The UIS has published new data on the human and financial resources devoted to R&D for 157 countries and territories. The release includes data for 2015 reference year, time series data and two global indicators to monitor Sustainable Development Goal (SDG) 9.5.
The release also includes updated data for a wide range of other R&D indicators and breakdowns, such as R&D expenditure disaggregated by sector of performance, source of funds, field of R&D, type of costs and type of R&D. Also included are researcher’s data broken-down by sex, level of qualification, field of R&D as well as newly collected data on researchers by age groups and by seniority grade.
The new data are based on the results of the UIS annual R&D survey and agreements with partners, such as the Organisation for Economic Co-operation and Development (OECD), Eurostat, and the Ibero-American Network of Science and Technology Indicators (RICYT).
Explore the data with our interactive tools
SDG 9 calls on governments to promote sustainable industrialisation and innovation by ramping up spending on R&D and increasing the number of researchers.
How Much Does Your Country Invest in R&D? This tool provides a global perspective on spending patterns, as well as time series data on regional and country-level commitments to R&D, in absolute terms and relative to GDP.

▸ Problem to solve: According to the text on the UIS release of R&D data, how many countries and territories do the new data on human and financial resources cover?

▸ Data excerpts:
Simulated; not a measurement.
{"material": "amorphous Si₇₂Ba₁₉Mg₉ oxynitride with 59% N", "nominal_atomic_percent": {"Ba": 8.16, "Mg": 3.87, "N": 33.66, "O": 23.39, "Si": 30.93}, "how_its_cells_were_made": "The learned potential PET-MAD-S 1.6 cooled 6 melts of about 101 atoms (starting temperature 3400 to 4200 K) at 76 to 93 K/ps, with its pressure corrected to DFT's, to 45% of their starting temperature, and then to 300 K in a few ps. VASP, in r²SCAN+rVV10 without spin, then relaxed each glass's atoms and volume at 0 K. Springs kept the hot anions from pairing. So fast a quench leaves more disorder than a real glass has, and the composition may really crystallise or unmix.", "cell": "Number 1 of 6. One cell's values scatter about the glass's.", "atoms_in_the_cell": {"Ba": 8, "Mg": 4, "N": 34, "O": 23, "Si": 31}, "structure": {"method": "A learned potential's quench, last relaxed in r²SCAN+rVV10 by our DFT code.", "cubic_cell_side_angstrom": 11.119, "positions_angstrom": {"Ba": [[1.64, 8.7, 8.04], [6.73, 5.64, 5.17], [1.39, 8.66, 1.03], [3.21, 6.06, 4.19], [9.18, 2.09, 5.8], [3.33, 5.22, 10.16], [4.9, 10.19, 3.85], [0.97, 1.82, 2.98]], "Mg": [[7.9, 8.44, 7.49], [10.15, 3.17, 9.19], [7.14, 3.87, 10.41], [9.09, 6.57, 10.8]], "N": [[8.51, 2.4, 10.67], [10.01, 3.81, 1.41], [10.78, 7.67, 10.0], [2.64, 8.11, 10.22], [10.22, 6.85, 4.31], [5.29, 1.03, 7.92], [6.82, 8.23, 1.16], [4.65, 9.36, 8.65], [7.29, 5.73, 0.13], [10.01, 6.62, 1.53], [1.1, 5.19, 5.51], [10.52, 0.95, 1.02], [0.85, 5.35, 11.07], [5.74, 3.79, 0.92], [2.61, 1.25, 7.57], [6.5, 2.74, 5.81], [4.9, 1.22, 0.44], [9.85, 4.05, 4.18], [9.73, 5.32, 9.29], [0.75, 3.33, 7.87], [8.72, 8.87, 5.53], [2.02, 0.36, 0.49], [7.08, 10.93, 1.48], [5.02, 7.26, 10.86], [6.87, 0.05, 9.76], [8.45, 2.16, 2.47], [9.18, 1.18, 8.32], [3.03, 2.34, 9.78], [6.44, 9.8, 6.97], [10.18, 11.07, 4.45], [11.05, 10.46, 9.81], [8.9, 9.02, 2.83], [5.72, 1.79, 3.09], [1.75, 0.18, 5.0]], "O": [[9.99, 4.71, 6.83], [3.3, 2.62, 1.53], [0.39, 8.87, 5.55], [4.65, 3.37, 7.87], [7.65, 7.77, 9.58], [7.55, 11.09, 4.04], [1.09, 5.9, 8.27], [0.8, 5.23, 2.82], [7.78, 6.24, 7.33], [4.63, 4.0, 4.31], [4.03, 8.27, 2.34], [4.87, 9.84, 0.04], [0.48, 1.78, 9.77], [7.12, 2.78, 8.62], [0.01, 10.93, 7.07], [9.27, 9.54, 8.51], [5.52, 6.2, 2.29], [9.07, 9.34, 0.18], [3.76, 10.16, 6.26], [10.12, 7.23, 7.13], [7.64, 4.8, 2.76], [4.1, 1.44, 5.19], [4.68, 7.72, 6.06]], "Si": [[1.61, 2.19, 8.65], [5.95, 11.06, 0.12], [11.04, 5.21, 1.35], [8.97, 3.79, 2.8], [6.73, 7.26, 10.76], [9.28, 5.88, 7.73], [7.26, 1.01, 2.76], [7.99, 9.43, 1.4], [11.03, 5.24, 4.3], [0.31, 10.57, 5.43], [7.94, 1.42, 9.42], [5.22, 7.64, 1.48], [3.95, 1.92, 8.4], [10.12, 7.96, 5.65], [8.87, 10.03, 4.31], [4.18, 8.67, 10.16], [3.2, 1.49, 0.2], [5.23, 2.55, 4.65], [0.58, 4.76, 7.04], [9.98, 9.1, 9.97], [10.15, 10.96, 8.37], [5.0, 2.48, 1.62], [5.93, 10.62, 8.37], [0.15, 6.07, 9.69], [2.99, 0.52, 6.04], [9.63, 7.48, 2.86], [6.02, 2.52, 7.39], [4.9, 9.06, 6.92], [0.47, 0.57, 10.93], [9.42, 2.18, 0.96], [6.54, 5.11, 1.54]]}}, "density": {"method": "The volume that VASP's r²SCAN+rVV10 gave after the learned potential's quench.", "known_error": "It was 4% from the measured density (root mean square) in 45 oxide glasses and dense films.", "g_per_cm3": 3.52}, "thermal_conductivity": {"method": "Calculated by the harmonic theory of Allen and Feldman, in r²SCAN+rVV10 without spin, by our plane-wave PAW DFT code. That relaxed the cell's atoms again at its volume, to 0.003 eV/Å, and found its force constants by perturbation theory, at 500 eV and Γ. They were interpolated to 4×4×4 wavevectors, with the long-ranged forces of the Born charges. A mode's diffusivity sums its couplings to the others by the heat flux, and we gave that sum's delta function a Gaussian's standard deviation of 1.5 meV, which is four spacings of the lower half of the modes. The modes have Bose–Einstein statistics, and the structure is frozen at every temperature. Anharmonicity, the long free paths of sound waves, any electrons' heat and a film's interfaces are left out.", "known_error": "It usually reads low, and it failed its check on films. For about 55 bulk oxide glasses at room temperature, it gave a median 0.8 of the measured value, and 0.65 to 1.1 for eight in ten. About a quarter of those were measured as diffusivities, which we multiplied by our own heat capacities. For 19 oxide and nitride films the median was 0.8 too, but that range was 0.5 to 1.6, and it predicted the changes between one laboratory's films no better than assuming none. In–Zn and In–Ga–Zn oxides read 0.45 to 0.75, and no oxide of Hf or Zr could be checked. Other temperatures are nearly unchecked, and the cold values can be much lower still, as Si₃N₄'s was at 100 K.", "at_300_k_w_per_m_k": 0.757, "along_x_y_and_z_at_300_k_w_per_m_k": [0.69, 0.758, 0.824], "by_temperature_w_per_m_k": {"100 K": 0.318, "150 K": 0.481, "200 K": 0.602, "250 K": 0.691, "300 K": 0.757, "400 K": 0.847, "500 K": 0.901, "600 K": 0.936}}, "dielectric_response": {"method": "Perturbation theory in r²SCAN+rVV10 by our DFT code, on a shifted 2×2×2 mesh, with the ions' part from the harmonic modes at Γ. One soft mode can dominate that part in a cell.", "known_error": "These weren't themselves checked against measurements. In 356 oxide cells both constants were a median 2% above those of a method in VASP, whose static constant erred by about 25% against measured oxides. That one was 1.6 to 1.8 times too high for five of nine films with much La or Zr, and only 0.4 to 0.6 of the four highest measured constants, those of Nb₂O₅, SrTa₂O₆, LaLuO₃ and a bismuth borate.", "electronic_dielectric_constant": 3.42, "static_dielectric_constant": 10.0, "mean_born_charges_e": {"Ba": 2.67, "Mg": 2.05, "N": -2.31, "O": -2.0, "Si": 3.06}}, "run_times": ["r²SCAN+rVV10 relaxation, perturbation theory with a field and Allen–Feldman sums in our DFT code (100 atoms): 482 s on 16 vCPUs (AMD EPYC)."]}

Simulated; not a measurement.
{"series": "Core levels of the products of the adsorption of light diatomic gases on bare C54-TiSi₂(001)", "what_changes": "the molecule", "about": "These values are gathered from the members' own records, and the series may have further members that aren't given here. A pair of members is compared in the methods that have both. The methods disagree on it if two put it in opposite orders, each by more than any stated margin, and it's otherwise too close to tell if one is within that margin. Signs are counted likewise. A percentage is null where the mean size is within the margin. Agreement between methods doesn't show that they're right.", "quantities": [{"quantity": "O 1s binding energy from the Fermi level, in eV", "methods_and_checks": ["Plane-wave PAW DFT in VASP 6.6.1, as the difference of total energies with and without a core hole, corrected on a surface for the hole's periodic images. Each functional takes the same structure, which r²SCAN+rVV10 in our DFT code relaxed, mostly from a learned potential's proposal. Each element's binding energies are tied to one measured line, so the functionals' agreement on their size shows little, and it's their changes between members that test them. A member with unlike atoms of an element gives the sort that its note names. Outside metals each face has its own zero, its vacuum level, so a change of binding energy between faces includes that of their potentials, and spectra wouldn't show it as it stands. Members can differ in their site and coverage, and their own records have the known errors."], "members": [{"member": "NO", "note": "1s of O, bonded to 2 Si and Ti of the surface; its sort is unchecked against measurements", "r²SCAN": 531.5, "RPBE": 531.4, "PBEsol": 531.57}, {"member": "O2", "note": "1s of O, bonded to 2 Si and Ti of the surface; its sort is unchecked against measurements", "r²SCAN": 531.43, "RPBE": 531.34, "PBEsol": 531.54}], "agreement": {"margin": 0.1, "all methods": {"on_each_member's_sign": {"agree": 2, "disagree": 0}, "on_each_pair's_order": {"agree": 0, "disagree": 0, "too_close_to_tell": 1}}, "RPBE against r²SCAN": {"on_each_member's_sign": {"agree": 2, "disagree": 0}, "on_each_pair's_order": {"agree": 0, "disagree": 0, "too_close_to_tell": 1}, "mean_difference": -0.095, "mean_absolute_difference_as_percent_of_the_mean_size": 0.0, "mean_absolute_difference_in_changes_between_members_as_percent_of_their_mean_size": null}, "PBEsol against r²SCAN": {"on_each_member's_sign": {"agree": 2, "disagree": 0}, "on_each_pair's_order": {"agree": 0, "disagree": 0, "too_close_to_tell": 1}, "mean_difference": 0.09, "mean_absolute_difference_as_percent_of_the_mean_size": 0.0, "mean_absolute_difference_in_changes_between_members_as_percent_of_their_mean_size": null}}}, {"quantity": "shift from the substrate's own line, of a surface atom that the species has changed, in eV", "methods_and_checks": ["Plane-wave PAW DFT in VASP 6.6.1, as the difference of total energies with and without a core hole, corrected on a surface for the hole's periodic images. Each functional takes the same structure, which r²SCAN+rVV10 in our DFT code relaxed, mostly from a learned potential's proposal. Each element's binding energies are tied to one measured line, so the functionals' agreement on their size shows little, and it's their changes between members that test them. A member with unlike atoms of an element gives the sort that its note names. Outside metals each face has its own zero, its vacuum level, so a change of binding energy between faces includes that of their potentials, and spectra wouldn't show it as it stands. Members can differ in their site and coverage, and their own records have the known errors."], "members": [{"member": "NO", "note": "2p3/2 of surface Si bonded to Si and 3 Ti, and to O and N of the species; its sort is unchecked against measurements", "r²SCAN": 1.35, "RPBE": 1.25, "PBEsol": 1.22}, {"member": "O2", "note": "2p3/2 of surface Si bonded to Si and Ti, and to 2 O of the species; its sort is unchecked against measurements", "r²SCAN": 1.44, "RPBE": 1.35, "PBEsol": 1.35}], "agreement": {"margin": 0.1, "all methods": {"on_each_member's_sign": {"agree": 2, "disagree": 0}, "on_each_pair's_order": {"agree": 0, "disagree": 0, "too_close_to_tell": 1}}, "RPBE against r²SCAN": {"on_each_member's_sign": {"agree": 2, "disagree": 0}, "on_each_pair's_order": {"agree": 0, "disagree": 0, "too_close_to_tell": 1}, "mean_difference": -0.095, "mean_absolute_difference_as_percent_of_the_mean_size": 6.8, "mean_absolute_difference_in_changes_between_members_as_percent_of_their_mean_size": null}, "PBEsol against r²SCAN": {"on_each_member's_sign": {"agree": 2, "disagree": 0}, "on_each_pair's_order": {"agree": 0, "disagree": 0, "too_close_to_tell": 1}, "mean_difference": -0.11, "mean_absolute_difference_as_percent_of_the_mean_size": 7.9, "mean_absolute_difference_in_changes_between_members_as_percent_of_their_mean_size": null}}}]}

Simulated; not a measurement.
{"formula": "CdFeF5", "space_group": "C2/c", "property": "relaxed structure and formation energy", "method": {"name": "r²SCAN+U (U = 2.5 eV on Fe)", "program": "dft", "known_error": "On oxides and halides with a U in our tests, it missed measured formation enthalpies by 0.03 eV per atom and volumes by 1% on average. Its competing phases and elements may have used any of our builds. Put on one zero, their energies agreed within 0.13 meV per atom in nine of ten, but about one magnetic run in fifty ended in another state."}, "notes": ["A learned potential took the relaxation's first steps, and DFT finished it. No distortion of lower symmetry was looked for, except any that an order of spins or orbitals brings, so the crystal may be unstable against one.", "The hull is built from a list of measured and predicted phases of these elements, in the same method. Most of those were relaxed by a learned potential and then loosely by DFT, which in a few left the potential's cell as it was.", "The energies of the metals with a U, and of O₂, F₂ and Cl₂, each have a shift that is fitted to measured formation enthalpies.", "In our tests on fluorides of Cr and Co, the method favoured the metal's higher valence by about 0.2 eV per metal atom, which bears on the energy above the hull.", "A label such as F1 counts that element's sites, in the structure's order.", "The formation energy is relative to hcp Cd, Fe's fitted energy and F₂'s fitted energy.", "Our list of phases has no other structure of this formula, so none was compared.", "Its gap is called direct or indirect in the zone of the magnetic cell, which is twice as large as the crystal's primitive cell and folds its bands.", "In our tests on five chlorides and bromides, the gap in r²SCAN with a U was up to 1.5 eV too narrow. We have tested no fluoride, whose gap may be several eV too narrow.", "r²SCAN+U can choose the wrong magnetic order, or give one to a crystal that really has none."], "structure": {"cell": {"a": 8.922, "b": 6.45, "c": 7.613, "beta": 115.28}, "sites": [["Cd", "4e", 0, 0.4572, 0.25], ["Fe", "4a", 0, 0, 0], ["F", "4e", 0, 0.076, 0.25], ["F", "8f", 0.0195, 0.2971, 0.9745], ["F", "8f", 0.2333, 0.0318, 0.6226]], "relaxed_in": "r²SCAN+U (U = 2.5 eV on Fe)", "before_relaxation": {"source": "a guess, made by putting other elements into another crystal's structure, and relaxing or resizing it with learned potentials", "space_group": "C2/c", "cell": {"a": 8.939, "b": 6.453, "c": 7.633, "beta": 115.53}, "sites": [["Cd", "4e", 0, 0.4551, 0.25], ["Fe", "4a", 0, 0, 0], ["F", "4e", 0, 0.0787, 0.25], ["F", "8f", 0.0126, 0.2969, 0.9705], ["F", "8f", 0.2328, 0.0206, 0.6195]]}}, "values": {"formation_energy_eV_per_atom": -2.55, "energy_above_hull_meV_per_atom": 33, "band_gap_eV": 3.27, "gap_is_direct": true, "least_direct_gap_eV": 3.27, "density_g_per_cm3": 4.41, "volume_Å3_per_atom": 14.15, "magnetic_order": "antiferromagnetic", "kind_of_order_is_decided_in_this_method": true, "net_moment_μB_per_formula_unit": 0.0, "dimensions_of_bonding": 3, "is_polar": false, "nearest_neighbours_Å": {"Fe–F": 1.89, "Cd–F": 2.15}, "neighbours": {"Cd": "7 F at 2.15 to 2.46 Å [distorted CdF₇ pentagonal bipyramid]", "Fe": "6 F (2 at 1.89, 2 at 1.94 and 2 at 1.97 Å) [FeF₆ octahedron, angles 84 to 96°]", "F1": "2 Fe at 1.97 Å (151° apart) and 1 Cd at 2.46 Å", "F2": "1 Fe at 1.94 Å and 2 Cd at 2.28 and 2.41 Å", "F3": "1 Fe at 1.89 Å and 1 Cd at 2.15 Å (Fe–F–Cd 175°)"}, "shortest_distances_of_other_pairs_Å": {"Cd–Fe": 3.51, "Fe–Fe": 3.81, "Cd–Cd": 3.85}, "lowest_mixture_of_other_formulas": [{"formula": "FeF3", "space_group": "R-3c", "share_of_atoms": 0.571, "formation_energy_eV_per_atom": -2.638, "structure_is_from": "the Materials Project"}, {"formula": "CdF2", "space_group": "Fm-3m", "share_of_atoms": 0.429, "formation_energy_eV_per_atom": -2.509, "structure_is_from": "the Materials Project"}], "energy_above_that_mixture_meV_per_atom": 33}, "notes_on_the_results": {"notes": ["Through its 7 F, Cd shares edges with 2 Cd and 2 Fe, and corners with 4 Fe. Through its 6 F, Fe shares edges with 2 Cd, and corners with 4 Cd and 2 Fe (Fe–F–Fe 151°).", "The relaxed crystal is itself among the listed phases, one built by analogy.", "Occupations of the d shells' natural orbitals, out of 1 for each spin, with U = 2.5 eV on Fe: Fe, majority 0.99 × 5 and minority 0.21, 0.18, 0.09 × 2, 0.06."]}, "run_times": {"relaxation_and_ground_state": ["The learned potential PET-OMat, first guess at the structure, which DFT may not use (14 atoms): 10 s on 4 vCPUs (Intel Xeon).", "r²SCAN+U single point, 7 runs (14 atoms): from 8 s (48 k-points, light settings) to 20 s (48 k-points, spin-polarised, light settings) on 4 vCPUs (Intel Xeon), summing to 1.8 min.", "r²SCAN+U single point, 8 runs (spin-polarised): from 4 s (28 atoms, 24 k-points, light settings) to 40 s (28 atoms, 120 k-points) on 16 vCPUs, summing to 89 s.", "r²SCAN+U relaxation, 2 runs (spin-polarised): 9 s (14 atoms, 48 k-points, 6 steps) and 18 s (28 atoms, 24 k-points, 5 steps) on 16 vCPUs (Intel Xeon).", "r²SCAN+U single point with band energies, 2 runs (28 atoms, 120 k-points, spin-polarised): 49 s (bands at 109 k-points) and 66 s (bands at 53 k-points) on 16 vCPUs (Intel Xeon).", "Together these used 70 vCPU-minutes."]}}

▸ Finished exercise: 157 countries and territories.